Coming of Age
Sometime toward the end of my Peace Corps service I had a revelation: being a grown-up is hard.
When you're a kid, you have this idea that all your problems can be easily solved by some person you perceive to be a "grown-up." When you've got a serious problem you need help with it’s great to be on the kid side, but, as I joined the Peace Corps straight out of college, I've only recently started to experience things from the other side, and that's not so great.
A friend of mine, a fellow volunteer living in the same region as me, called me while he was away at a training in the other side of Kyrgyzstan to check up on me and to report that his 16-year-old host brother had run away from home. Being so far away for the next several days, the volunteer couldn't really do much about this. When the volunteer told me this over the phone, I said something along the lines of "hmmm, that's too bad,' and when he asked me for advice, I assured him that he shouldn't worry about it. "It's not your problem now. This is between him and his parents. You probably shouldn't interfere anyway."
My apathy bit me in the butt when the runaway turned up at my front door a few nights later.
The self-proclaimed "fugitive" (he spoke very good English, but he had to spend some time flipping through his Kyrgyz-English dictionary before arriving at this word) had been floating around southern Kyrgyzstan for the past two weeks, staying with friends and acquaintances and avoiding family before arriving in my village (a 45 minute taxi ride from his own) at the house of his friend. He then asked around until he found me, knowing me as a friend of his PCV “brother” and hoping that I could help him.
So, the kid said he had a place to stay, food to eat, and a change of clothes, but nothing else. He said he'd grabbed 100 som (about $2) before he left home two weeks ago, but now he was broke.
He was trying to play it cool, telling me he was just going to look for work, no problem, but I could tell he was getting desperate.
He asked if he could come and help me teach at school the next day, and I told him that would be fine, since it was the last day of classes anyway and I was only planning to do some games. Then he continued to stand around expectantly at my host family’s gate, with my host mom hovering around curiously, frowning at our indecipherable and mysterious English conversation, and I didn't know what to tell him.
"You have a place to sleep tonight, right?"
"Well you'd better go there before it gets too late. See you tomorrow."

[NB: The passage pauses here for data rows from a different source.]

Computed values

Calculations on Al2SiO5 [Cmcm] with PBEsol yield a relative energy vs. the P1̄ polymorph of 78.04 meV per atom.

Calculations on IrCu [R3̄m, #166] with revTPSS (remark: doubtful: it includes the strain energy of another functional's geometry) yield a relative energy vs. the P1̄ polymorph of -398.3 meV per atom.

With PBE+D3(BJ), we obtain for AgAl₃ [Pm3̄m, #221] (remark: doubtful: it includes the strain energy of another functional's geometry) a relative energy vs. the P1̄ polymorph of 52.48 meV per atom.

Computed values

Formula & Symmetry & Case & Theory & Remark & Result \\
\hline
zinc-blende AlP & - & Ge(Al), charge +1, no free-carrier scattering, 1e20 defects/cm³ & HSE06 (partly with r2SCAN force constants) + T-matrix and Boltzmann transport & the same calculation in r2SCAN missed its lab check on dopants that give free carriers; the defect's scattering is probably a little low & mean inverse phonon lifetime at 1 THz from defect-induced force-constant changes alone 0.0084 ns⁻¹; mean inverse phonon lifetime at 1.5 THz from defect-induced force-constant changes alone 0.050 ns⁻¹; mean inverse phonon lifetime at 2 THz from defect-induced force-constant changes alone 0.18 ns⁻¹; mean inverse phonon lifetime at 3 THz from defect-induced force-constant changes alone 1.9 ns⁻¹; mean inverse phonon lifetime at 4 THz from defect-induced force-constant changes alone 11 ns⁻¹; mean inverse phonon lifetime at 6 THz from defect-induced force-constant changes alone 18 ns⁻¹ \\
Rh & Fm-3m & vacancy-assisted tungsten migration, on Rh's site, paired with a vacancy of Rh & optB86b-vdW on r2SCAN geometries & the same calculation in r2SCAN missed its lab check on differences between solutes & Q with thermal equilibrium vacancies 4.29 eV; Q at fixed vacancy concentration 2.24 eV \\
Co & P6_3/mmc & decohesion at a (0001) layer of copper atoms substituting for cobalt, 4.78 Cu per nm² or 1 per 4 primitive cells of the plane, neutral cell, cut between atomic planes 1.98 Å apart, with Cu on the relaxed surface after cleaving & DFT-PBEsol & - & WF (of the face with Cu) 5.07 eV \\
CHCN adsorbed on Al-terminated RuAl(100) & - & - & r2SCAN+rVV10//rev-vdW-DF2 & the same calculation in rev-vdW-DF2 missed its lab check & formation energy (gas-phase references: CH4, NH3, H2) 3.34 eV \\
amorphous In-Ga-Zn oxide (In:Ga:Zn = 4:1:1) & - & O vacancy (charge +1; the missing O was bonded to 1 In, 1 Ga and 2 Zn; nearest metals Ga at 1.7 Å, Zn at 2.3 Å, In at 2.4 Å, Zn at 2.5 Å and Zn at 3.3 Å) & LAK on r2SCAN geometries & not checked against measurements; a learned potential made the glass; it may ionize in a larger cell; this form is never the stable one in HSE06 & square root of the second central moment of the full EPR spectrum due to In, Ga and H hyperfine interactions 65.8 mT; standard deviation of the full EPR spectrum due to In, Ga and H hyperfine splittings excluding the largest-contributing nucleus 38.5 mT; spin-density participation ratio normalised to a cell of about 170 atoms 0.053 \\
splitting of the Si–Si linkage in Si(OH)3-SiH3 (a molecular model of silicon) by the combined action of two HF in water & - & 3 further explicit waters, etchant at 1 mol/L, its parts already together, associative path & B3LYP-D4/C-PCM & this method missed its lab check & free energy rise between the two structures that determine the ωB97M-V barrier (25 °C) 97.0 kJ mol⁻¹ \\
bare (0001) face of ruthenium & - & reaction Ru(EtCp)2 → C14H17Ru* + H* (by C-H scission; Ru(EtCp)2 = bis(ethylcyclopentadienyl)ruthenium) at a full inhibitor layer of C6H6 (bound by C6H6 → C6H6*; 2.5 per nm²), 1.57 nm² cell, gas at 10 Pa & transition-state theory on rev-vdW-DF2//r2SCAN+rVV10 & not checked against measurements; assumes that the H is carried off; includes a rearrangement of the surface; the inhibitors move aside, over an unknown barrier; with estimated vibrations & log10 of the net rate per site in s⁻¹ at 150 °C, ignoring competing reactions -11.8; log10 of the net rate per site in s⁻¹ at 250 °C, ignoring competing reactions -9.9; log10 of the net rate per site in s⁻¹ at 350 °C, ignoring competing reactions -8.5 \\
monoclinic HfO2 & P2_1/c & H(i)–N(i) complex, net spin 0 μB at charge 0 and 1 μB at charge -1 & DD-r2SCAN & a lower electronic state was found; one charge is never the lowest (negative U); from an extrapolated curve; such values missed their lab check & Franck–Condon relaxation energy in charge state -1 after a vertical transition from charge state 0 3.72 eV; HR factor, q = -1, starting at the q = 0 geometry 94 \\
transition state in the aqueous cleavage of the Si-O bond of Si(CH3)3-OSi(OH)3 (a cluster model of a silylated oxide or low-k film) by water (helped by H2PO4⁻) & - & 3 further explicit waters, etchant at 1 mol/L, direct path with no adduct; at this point: Si-O forms, Si-O breaks and 4 H transfers & ωB97M-V/SMD//B3LYP-D4 & - & Si-O Wiberg bond order (bond to the leaving group) 0.18; intrinsic atomic orbital (IAO) charge on the Si center 1.52 e; IAO partial charge of the leaving oxygen atom -0.90 e; WBI of the forming Si–O bond 0.44 \\
the gas-phase dissociative ionization e⁻ + SiI(NMe2)2 → Si(NMe2)2 + I⁺ + 2 e⁻ & - & - & ωB97M-V//ωB97X-D3(BJ) & not checked against measurements & thermodynamic threshold energy at 0 K 11.65 eV \\
Sc-doped wurtzite GaN with Sc on 58.3% of cation sites & - & stress-free, one quasi-random Sc28Ga20N48 cell, lowest unconstrained path found for polarization reversal in 48 formula units & r2SCAN+rVV10 & not checked against measurements & barrier height for polarization switching 24.0 meV per formula unit \\
isolated neutral N–Mn atom pair & - & lowest electronic state found, positive if the Mn end is positive & scalar-relativistic r2SCAN & - & permanent dipole moment (PDM) at R = 0.9 Å -2.21 D; permanent dipole moment (PDM) at R = 1 Å -1.34 D; permanent dipole moment (PDM) at R = 1.1 Å -0.38 D; permanent dipole moment (PDM) at R = 1.2 Å 0.55 D; permanent dipole moment (PDM) at R = 1.3 Å 1.39 D; permanent dipole moment (PDM) at R = 1.4 Å 2.39 D \\
H/Si0.25Ge0.75(001)-(2×1) (covered except at the reacting site) & - & band of the antisymmetric Ge-H stretch of GeH3 bonded to Si (4 modes per cell) at the reacting site after the step Ge2H6(g) → GeH3* + GeH3* (at the two atoms of one dimer (bare Si and bare Si)), 2.5 nm² cell & r2SCAN+rVV10 & the product may have lower forms & average length of the bonds undergoing the stretching vibration 1.530 angstrom; Cartesian IFC between the bonded atoms in the bond direction 15.6 eV/Å² \\
beta-Si3N4 & - & C(i), net spin 1 μB at charge -1 and 0 μB at charge -2, in a metastable form at charge -2 & HISS & such values missed their lab check & vertical PL energy, conduction band electron captured by the defect at q = -1 1.17 eV; E_abs for electron photoemission to the conduction band from q = -2 (vertical) 4.08 eV; Eem for hole capture at q = -2 (vertical, if radiative) 2.54 eV; vertical valence-band-to-defect transition energy, initial charge -1 5.46 eV \\
conversion of adsorbed MoBr4 and adsorbed SiH3 into adsorbed MoBr3 and adsorbed SiH3Br on Si-terminated tetragonal MoSi2(112) & - & - & harmonic transition-state theory on rev-vdW-DF2 & this method missed its lab check on barriers; only an estimate, as no saddle converged & log10 of the forward reaction rate per site in s⁻¹ at unit coverages and 200 °C 7.2; log10 of the forward reaction rate per site in s⁻¹ at unit coverages and 300 °C 7.9; log10 of the forward reaction rate per site in s⁻¹ at unit coverages and 400 °C 8.3; log10 of the reverse rate coefficient in s⁻¹ per surface site at 300 °C, for unit coverages of the reacting species 0.9 \\
the reaction Mo(NH2)F3* → MoF3* + NH2* on Mo/N-terminated β-Mo2N(001) & - & - & rev-vdW-DF2 & this method missed its lab check & activation barrier relative to the adsorbed reactant 1.19 eV \\
cluster of 6 Ag atoms on graphene & - & lowest form found, unreacted with the surface & DFT-PBEsol & the same calculation in r2SCAN+rVV10 missed its lab check & average adatom–adatom binding energy per atom of the cluster, isolated-adatom reference (positive = attractive) 1.59 eV; ΔE for detaching one adatom to infinite separation on the surface 2.37 eV; formation energy per metal atom (reference: bulk metal) 1.40 eV; Eb/n relative to isolated gas-phase atoms (positive = bound) 1.69 eV; energy to split into supported clusters of 4 and 2 atoms 2.00 eV; energy to split into supported clusters of 3 and 3 atoms 2.62 eV \\
HfCuGe2 & P4/nmm & r2SCAN structure & DFT-PBEsol & - & ⟨vF⟩ 6.25 ×10⁵ m/s \\
gas-phase reaction SeClBr → SeCl + Br & - & - & a collision-limit estimate on ωB97M-V//PBE0-D3(BJ) & not checked against measurements & log10(k∞,max/s⁻¹) at 200 °C -5.3; log10(k∞,max/s⁻¹) at 300 °C -1.7; log10(k∞,max/s⁻¹) at 400 °C 0.8 \\
methylated amorphous SiO2 as a model for SiOCH, with 2.8 Si–CH3 nm⁻² and 1.4 OH nm⁻² & - & H2O adsorbed on a full inhibitor layer of bis(dimethylamino)dimethylsilane (bound by SiMe2(NMe2)2 + H* → SiC4H12N* + C2H7N; 0.7 per nm²), 1.45 nm² cell, gas at 10 Pa & transition-state theory on r2SCAN+rVV10 & this method missed its lab check on layers' densities and losses; one patch of a glass that a learned potential made; the slab may have a lower form & log10 of the equilibrium fractional coverage by the intact molecule at 250 °C, ignoring reactions -7.6 \\
t-Hf0.5Zr0.5O2:Y (P42/nmc) with 6.25% Y on the cation sublattice and 1.56% charge-compensating V_O on the O sublattice & - & clamped to the polar phase's (001) plane at -3% biaxial strain, in its own lowest orientation, one quasi-random Hf15Zr15Y2O63 cell & DFT-r2SCAN & not checked against measurements & pseudocubic lattice parameter, shortest axis 4.915 angstrom; intermediate pseudocubic lattice parameter 5.120 angstrom; maximum pseudocubic lattice parameter 5.244 angstrom \\
polar orthorhombic (Pca21) HfO2 with Al on 6.25% of the cation sites and compensating vacancies on 1.56% of the O sites & - & (001) film at 0% biaxial strain, one quasi-random Hf30Al2O63 cell, single domain, axis 1 the long one and 3 along the polarization as counted from fluorite & DFT-r2SCAN & not checked against measurements & stress-form piezoelectric constant (e33) -1.19 C/m2; stress-form piezoelectric constant (e31) -1.98 C/m2; stress-form piezoelectric constant (e32) -1.47 C/m2; stress-form piezoelectric constant (e15) -0.35 C/m2; stress-form piezoelectric constant (e24) 0.86 C/m2 \\
single Sb atom on freestanding monolayer 1H-MoS2 with a top-and-bottom S pair both substituted by O & - & - & RPBE on r2SCAN+rVV10 geometries & the same calculation in r2SCAN+rVV10 missed its lab check; the saddle is unconfirmed & ETS − E_free atom for penetration through the sheet 6.58 eV; relative energy of the pass-through transition state (zero: adatom on pristine sheet) 6.38 eV \\
substitutional Cl on the S site in freestanding 1T-ZrS2 monolayer & - & - & DFT-HSE06 & a carrier spreads over the cell; such sites, shapes and spins missed their lab check & net magnetic moment from spin at q = 0 1 μB; shortest Cl–Zr bond length, charge state 0 2.73 angstrom; Bader charge on Cl (q = 0) -0.73 e \\
gas-phase H2O⁺ formation via e⁻ + BH3(OH2) → BH3 + H2O⁺ + 2e⁻ & - & - & ωB97M-V//ωB97X-D3(BJ) & not checked against measurements & thermodynamic threshold energy at 0 K 12.95 eV \\
H-containing amorphous SiBCN (8 at.% H, simulated as Si28B24N54C8H10) & - & reaction B-N + H2 → B-H + H-N of one molecule with one B-N bond, at one 1.44 Å bond picked for a low product, with the attacked B bonded to 2 N and 1 C, and the leaving N to 1 H and 2 B at angles of 104° and 114° to the bond, before the molecule comes & r2SCAN+rVV10 & the glass is a bond-switching model & Bader effective charge of the B being attacked 2.16 e; partial charge (Bader) on the leaving N -2.00 e \\
gaseous NI2⁻ & - & triplet, in loosely held pieces, anion of: nitrogen diiodide & ωB97X-D3(BJ) & - & Hirshfeld charge of the nitrogen atom -0.29 e; minimum Hirshfeld charge on a single I atom -0.76 e; maximum Hirshfeld partial charge among the I atoms 0.05 e; Hirshfeld Nα − Nβ for the N atom 1.64; lowest Hirshfeld spin population among the iodine atoms 0.00; maximum Hirshfeld spin population on a single I atom 0.36 \\
originally bare MgO(100) in which 11.4 O per nm² were replaced by 2 F apiece & - & removal of one surface atom as MgF2(g), 1.41 nm² cell & rev-vdW-DF2//r2SCAN+rVV10 & not checked against measurements; a rebuilt layer, which a real surface needn't reach; an upper bound; the slab may be too thin & E_removal (easiest site found, any ligands from the surface) 5.16 eV \\
Ti-doped wurtzite Al0.67Sc0.33N with Ti on 18.8% of cation sites and charge-compensating vacancies on 6.25% of cation sites & - & stress-free, one quasi-random Al20Sc16Ti9N48 cell & r2SCAN+rVV10 & - & mass density ρ 3.591 g/cm³; effective polar phonon wavenumber perpendicular to c 576 1/cm; effective polar phonon frequency along the c axis 254 1/cm \\
gaseous (CF3)2CO & - & name: hexafluoroacetone & binary-encounter-Bethe (BEB) theory on Hartree-Fock orbitals with an ωB97M-V threshold & not checked against measurements & electron-impact total ionization cross section (TICS) at 12 eV 0.00592 Å²; electron-impact total ionization cross section (TICS) at 15 eV 0.167 Å²; electron-impact total ionization cross section (TICS) at 20 eV 0.661 Å²; electron-impact total ionization cross section (TICS) at 30 eV 3.46 Å²; electron-impact total ionization cross section (TICS) at 50 eV 7.35 Å²; electron-impact total ionization cross section (TICS) at 70 eV 9.22 Å² \\
amorphous Al2O3 with 7.2 OH/nm² & - & reaction [C2H5O]* + Mo(cht)(CO)3 → [C2H5O]Mo(cht)(CO)2* + CO (Mo(cht)(CO)3 = tricarbonyl(cycloheptatriene)molybdenum) at a full inhibitor layer of ethanol (bound by EtOH + OH* → C2H5O* + H2O; 5.4 per nm²), less one molecule per cell,, 1.11 nm² cell, gas at 10 Pa & transition-state theory on r2SCAN+rVV10 & not checked against measurements; a spectator ligand has slipped on or left its metal; from a constrained structure, not a true saddle; one patch of a glass that a learned potential made; the slab has a lower form; with estimated vibrations & log10 of the net rate per site in s⁻¹ at 150 °C, ignoring competing reactions -8.3; log10 of the net rate per site in s⁻¹ at 250 °C, ignoring competing reactions -7.1; log10 of the net rate per site in s⁻¹ at 350 °C, ignoring competing reactions -6.3 \\
Ir(111), with a quarter layer of O in fcc hollows (2×2) & - & C atom (in C2H5Zn; bonded to 2 H, C and Zn) of reacted ZnEt2 (split into C2H5Zn (on Ir) and C2H5 (on Ir)), coverage 0.98 per nm² & PBEsol ΔSCF on r2SCAN+rVV10 geometries & not checked against measurements; other products may be lower & core-level C 1s binding-energy shift (relative to C bonded to 2 H, C and Zn in gaseous ZnEt2, after adding the adsorbate-free surface's work function) -0.92 eV \\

He wanted me to promise not to tell his American brother about this, but I wouldn't promise, even though I had the urge to be the cool grown-up as opposed to the responsible teacher type.
In my childhood, I read enough books about runaways to recognize this story. At this point in the plot the runaway, who had been more or less confident until now, is getting scared and feeling alone. The happy feeling that came with freedom has worn off and reality has set in. He's broke and out of options. Everything is looking bleak; but wait! Enter a new character: the wise spiritual guide who will offer sage advice and point the young protagonist in the right direction, resolving the story and teaching the runaway and the youthful reader a valuable life lesson or two.
However, the author of this novel did a crappy job because this runaway got me.
After following me around for two days, we finally sat down and had a good talk about his options. Being both an adult figure, a teacher, and an American (not to mention the teenage boy crush he had on me), this kid had big expectations for the advice that was about to come out of my mouth. He thought for sure I might have some connections that could help him get a job, a place to stay, whatever. It was hard for me to look at this kid who is directly asking me for help and telling him that I can't even offer a possible solution for him that is anything other than going back home, making amends with his parents (which I knew he didn't want to do) and most importantly, finishing his 10th grade tests.
At long last, I offered to go with him back to his village and stand by him while he apologized to his parents. I expected him to turn this offer down flat, but his face kind of lit up and he promised to think about it overnight. In the end, after a few days, he worked up the courage to go back to his parents alone (with the help of taxi fare from me).
I guess it wasn't that grown-ups always knew the solution, but they knew a solution. Wisdom comes with age, yes, but even more so it comes with the opportunity to experience responsibility over the life of another human being. And the difference between a child and an adult is sometimes not a difference in years, but the difference between trusting and being trusted.
And that is my sage advice for the resolution of this novel.